A few minutes ago, a friend of mine tweeted this and it caught my attention.
I’ve been circling around a similar thought as we’ve rolled through the most recently quarterly FEC reporting deadline, and I think Steve’s right. The “burn rate” is a silly metric.
For those unfamiliar with the term, a campaign’s “burn rate” is the rate at which they’re spending the money that they’re raising. It’s good to have a low “burn rate” — the conventional wisdom goes — so that you have more cash-on-hand. More cash on hand means you’re “stronger.”
Like Steve, I don’t buy it. Campaign’s cost money, and — as Steve says — there’s no prize for having the most money and losing.
Spending a lot money means nothing more than that you’re acting, rather than laying in wait. But an irrational fear of low cash-on-hand can lead you to forego crucial early investments in digital and field that’ll lay the groundwork for success down the stretch.
The truth is that I don’t care about your campaign’s “burn rate.” It’s a vanity metric that the media focuses on because it’s easy to grok. But campaigns aren’t businesses, and the goal isn’t profit. The goal is victory.

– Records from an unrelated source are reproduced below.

formula  symmetry  case  theory  remark  result
amorphous Ge46Sb4Se34Te16  -  -  ML-r2SCAN+rVV10  a learned potential made the glass  mean bond length 2.567 Å
Ag6Cu3FeO12V2  Cc  -  ML-r2SCAN+U  -  bulk over shear modulus 4.53
BiPO4  P21/c  interstitial P  ML-HSE06 hybrid DFT  further charges may be stable  transition level below conduction band (+1/0) 1.72 eV
Nb3Ta6Zn  P21/m  -  ML-r2SCAN meta-GGA  -  elastic constant (C13) 146 GPa
BaInNiO4  Pmmn  for T = 300 K  ML-r2SCAN+U  -  lattice thermal conductivity (c) 3.8 W/(m K)
Cu2F8Ni  P2/c  -  ML-r2SCAN+U  -  zero point energy 56.3 meV/atom
Bi2CaTe4  R-3m  -  ML-r2SCAN+SOC  -  conduction spin splitting 0.0 meV
MgBaS2  Pna21  -  ML-r2SCAN+SOC  -  r2SCAN gap with the coupling 3.10 eV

Estimates, from a fitted model

Columns: ML-estimated enthalpy of formation from the elements [eV atom⁻¹]; ML-estimated Debye temperature [K]
GeCl$_2$: -0.91 180
Cu2SnO4: -1.25 420
ClLiO$_3$: -0.78 350
Co4Ge7Pt2: -0.29 340
WO$_{0.882}$H$_{0.098}$ (space group Fm$\bar{3}$m): -1.06 340
SbF$_5$: -2.26 230
K$_3$Ce$_2$H$_6$N$_5$: -0.75 320
Mn$_8$O: -0.37 450
K2RuF6: -2.57 270
SmDyO$_3$: -3.84 400
Mg2Ga11 (space group Pm-3): -0.07 280
TiN$_2$ (space group P6/mmm): -1.04 890
SrH$_8$Br$_2$O$_4$: -1.35 270
CdBr: -0.80 140
EuI3 (space group P63/m): -1.51 120
Sc$_{0.5}$Ga$_{0.5}$N: -1.32 600
Ba$_4$P$_3$AuO$_{13}$: -2.86 300
AuOI: -0.11 140
SrMg(SiO$_3$)$_2$: -3.33 590
Mn$_{0.43}$Co$_{0.43}$Te (space group P6$_3$/mmc): -0.35 220
P$_2$S$_5$: -0.24 210
SbPb (space group Fm-3m): -0.10 150
Ba$_2$Cu$_3$S$_4$: -1.21 270
Zn$_{13}$Ni$_3$: -0.18 350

BaCu(SeO₃)₂ (space group P2₁/c, No. 14) by ML-hybrid DFT (HSE06) -> reflectance in the transparent region below the gap 0.081
ClAuF₇ (space group P422, No. 89) by ML-hybrid DFT (HSE06) -> reflectance in the transparent region below the gap 0.0627
WMoSeO₃ (space group P6̄m2, No. 187) by ML-hybrid DFT (HSE06) -> reflectance in the transparent region below the gap 0.247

If you’re spending what you’re raising on smart, forward-thinking investments in critical campaign infrastructure, more power to you. If you’re blowing it on non-essential things like expensive hotels and branded tour buses, that’s a leading indicator of deeper problems within a campaign. But either way, don’t just sit on the money in order to get a positive press story because while you do your opponent — the one with the huge “burn rate” — is laying the foundation to beat you.